I’m alive!
I’ve been having a particularly nasty case of writer's block lately, so I’m throwing this out into the ether while my ideas marinate. This is unedited, so let me off easy, okay? I’ve got a job interview next week, a trip planned for later this month, and I’ve been rewatching movies at an alarming rate. Onwards and upwards.
Review
I started my Substack while unemployed and staying with my grandmother. Almost a year later, I am rapidly approaching the same situation. Thelma (2024) reminds me a lot of this brief but terrible bump in my roadmap. When an elderly woman falls for a scam, she takes matters into her own hands to get her money back.

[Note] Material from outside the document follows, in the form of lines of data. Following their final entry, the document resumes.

Calculated properties

Ir4Ga5Al6 [R3]
functional: DFT (r2SCAN)
calculated energy gap: 0.16 eV

Mg$_{31}$ZnO$_{32}$ [No. 221]
functional: DD-r²SCANH with spin-orbit coupling
calculated energy gap: 8.37 eV

BaB$_4$O$_7$ [No. 18]
functional: DFT (r2SCAN)
calculated energy gap: 7.59 eV

Mg$_3$Te$_2$I$_2$ [No. 31]
functional: r²SCAN+rVV10
calculated energy gap: 2.80 eV

NaY$_3$Se$_4$ [No. 139]
functional: hybrid DFT (HSE06)
calculated energy gap: 0.00 eV

B$_{25}$C$_6$N$_{25}$ [No. 6]
functional: hybrid DFT (HSE06)
calculated energy gap: 3.50 eV

FrMgF$_3$ [No. 221]
functional: hybrid DFT (HSE06)
calculated energy gap: 7.78 eV

Ca$_3$Si$_8$P$_{14}$ [No. 14]
functional: hybrid DFT (HSE06)
calculated energy gap: 1.51 eV

SiTe$_2$ [No. 122]
functional: G0W0 with spin-orbit coupling
calculated energy gap: 1.97 eV

BeGeP$_2$ [No. 26]
functional: TASK
calculated energy gap: 0.96 eV

Mn$_2$AsF [No. 24]
functional: hybrid DFT (HSE06)
calculated energy gap: 0.53 eV

Ba$_3$Y$_4$O$_9$ [No. 167]
functional: DD-RSH-CAM with spin-orbit coupling
calculated energy gap: 6.59 eV
lab value: Ba3Y4O9 (R3): band gap = 5.59 eV (powder, diffuse reflectance)

CuV$_2$O$_6$ [No. 2]
functional: r²SCANh
calculated energy gap: 2.77 eV

Ba$_3$PbTe$_4$ [No. 63]
functional: hybrid DFT (HSE06)
calculated energy gap: 2.27 eV

CsAlTe$_2$ [No. 122]
functional: r²SCAN+rVV10
calculated energy gap: 2.69 eV

SrAc2H4S2 [I4/mmm]
functional: DFT (r2SCAN)
calculated energy gap: 1.72 eV

MgZnSc$_3$SbS$_8$ [No. 11]
functional: hybrid DFT (HSE06)
calculated energy gap: 2.13 eV

RuIn$_2$ [No. 70]
functional: hybrid DFT (HSE06)
calculated energy gap: 0.00 eV

OsIr3Al4 [Im-3m]
functional: DFT (r2SCAN)
calculated energy gap: 0.00 eV

Sc$_2$TeS$_2$ [No. 71]
functional: HSE06+D3
calculated energy gap: 1.37 eV

Ca$_3$YGe$_2$SbTeO$_{14}$ [No. 53]
functional: hybrid DFT (HSE06)
calculated energy gap: 4.11 eV

MgBeS$_2$ [No. 33]
functional: DD-r²SCANH
calculated energy gap: 6.03 eV

Cu4CoTa3O12 [R3]
functional: r²SCAN+U
calculated energy gap: 1.08 eV

La$_6$Ag$_3$ZnIn$_3$Se$_{16}$ [No. 161]
functional: r²SCANh
calculated energy gap: 2.73 eV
Calculated properties

Formula & Space group & System & Functional & N–S nearest-neighbour bond length for charge 0 [Å] & N–S nearest-neighbour bond length for charge -1 [Å] \\
\hline
2H-MoS$_2$ & #194 & N$_{i}$ & HSE & 1.64 & 1.65 \\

First-principles data

Formula & Symmetry & System & Method & Result \\
\hline
GaBeAsTe (1 1 0) & I212121, orthorhombic & - & DFT-r2SCAN & surface energy per unit area 0.65 J m-2 \\
Sn9Nb5Se19 & Amm2 & no spin & r2SCAN+rVV10 & average volume per atom 24.1 Å^3/atom \\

CuTlF4 (R-3m) by DFT (PBEsol) => net magnetization 0.07 μ_B/atom
copper stannate (CuSnO3) (R-3), with the lattice vectors of MnSnO3 by DFT (PBE) => net magnetization 0.00 μ_B/atom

TaWS4 (space group P-6m2) | MS2 | density of electronic states g(E) within roughly 0.2 eV on either side of the Fermi level: 0.381 states/eV per atom
Bi2FeO6Ru (space group C2/m) | DFT (PBEsol) | density of electronic states g(E) within roughly 0.2 eV on either side of the Fermi level: 0.583 states/eV per atom | DOS spin polarization near EF: -37.67 % | maximum atom-resolved spin moment: 3.133 μ_B
CoFeNi2 (space group F-43m) | TPSS | density of electronic states g(E) within roughly 0.2 eV on either side of the Fermi level: 1.094 states/eV per atom | mean Fermi velocity ⟨vF⟩: 2.345 10⁵ m/s | DOS spin polarization near EF: -71.38 % | maximum atom-resolved spin moment: 2.734 μ_B
Fe6NiPt (space group P4/mmm) | WC | density of electronic states g(E) within roughly 0.2 eV on either side of the Fermi level: 1.030 states/eV per atom | DOS spin polarization near EF: -52.78 % | maximum atom-resolved spin moment: 2.671 μ_B
Si5Ge4Sn (space group R3m), +0.8% biaxial strain in the (0001) plane | DFT (PBE) | density of electronic states g(E) within roughly 0.2 eV on either side of the Fermi level: 0.074 states/eV per atom | energy relative to the unstrained structure: 1.211 meV per atom | half-trace of the in-plane stress tensor (compression negative): 1.195 GPa
CoMoSi (space group F-43m), biaxially strained by -1% in the (001) plane | DFT (PBE) | density of electronic states g(E) within roughly 0.2 eV on either side of the Fermi level: 1.223 states/eV per atom | mean Fermi velocity ⟨vF⟩: 1.962 10⁵ m/s | DOS spin polarization near EF: 46.62 % | maximum atom-resolved spin moment: 0.474 μ_B
B2 CoGa (space group Pm-3m) | RPBE | density of electronic states g(E) within roughly 0.2 eV on either side of the Fermi level: 0.638 states/eV per atom | mean Fermi velocity ⟨vF⟩: 2.479 10⁵ m/s
CSi5Sn2 (space group P-42m) | DFT (PBEsol) | density of electronic states g(E) within roughly 0.2 eV on either side of the Fermi level: 0.326 states/eV per atom
CGeSi2 (space group R3m) | DFT (PBE) | density of electronic states g(E) within roughly 0.2 eV on either side of the Fermi level: 0.091 states/eV per atom
Ti2Mo3Ni (space group P3m1), at 5 GPa | revPBE | density of electronic states g(E) within roughly 0.2 eV on either side of the Fermi level: 1.126 states/eV per atom
As3BiIn3P (space group Amm2) | DFT (r2SCAN) | density of electronic states g(E) within roughly 0.2 eV on either side of the Fermi level: 0.171 states/eV per atom
As3BIn2 (space group P3m1) | MS2 | density of electronic states g(E) within roughly 0.2 eV on either side of the Fermi level: 0.047 states/eV per atom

My grandmother (now 90) lives alone, much like June Squibb’s character Thelma. Much like in Thelma, our family has been trying to figure out what we should do about that. We would never dream of moving her from her home, but she’s becoming increasingly dependent on the assistance of others. What struck me most during my recent stay with her was how much in denial the rest of my family appeared to be about her current state. My grandmother is still sharp; she still drives (despite our insistence that this is a bad idea), and she handles living alone reasonably well. However, during my stay, I was doing a high volume of tasks I could not imagine her doing alone. I live hundreds of miles away from her, and lately, I’ve been very concerned that my family who lives closer do not realize how much help she needs. In Thelma, Thelma’s family struggles with the same dilemma. What I loved so much about the movie is how it highlights not only her struggles with getting older but also how much independence she still has. My own grandmother needs help, but I need to stop acting like she’s helpless.
Fred Hechinger plays Thelma’s grandson, Danny. Danny is 24, between jobs, recently broke up with his girlfriend, and simply does not know where he is in life. This is almost an exact mirror of my own life last year. He and Thelma are opposite sides of the same coin. Old and young, but both struggling with how to accept the horror that is getting older. Danny is under pressure to spread his wings and fly; Thelma is under pressure to stow hers away and stay on the ground.
Thelma is a simple movie. One idea, few characters, minimal pot. It’s funny, heartwarming, and well-executed. Despite its simplicity, Thelma packed a punch I was unprepared for. I found myself brought to tears by the parallels it drew in my own life at the time, and as I rewatch it now, I am equally as moved. I visit my grandmother soon, I am pointing myself in a new direction, and I am taking some advice from Thelma. Stop worrying so much about what is to come, and take some time for optimism.
Bye!
I will write a war-horror review soon, I promise. Actually, like I said, it may not be soon because I have a lot going on right now, but it will come eventually. Thanks for reading. In the meantime, watch Thelma.
That is an excellent set up for Thelma. I will watch it this week! Best of luck to you with the interviews and travels.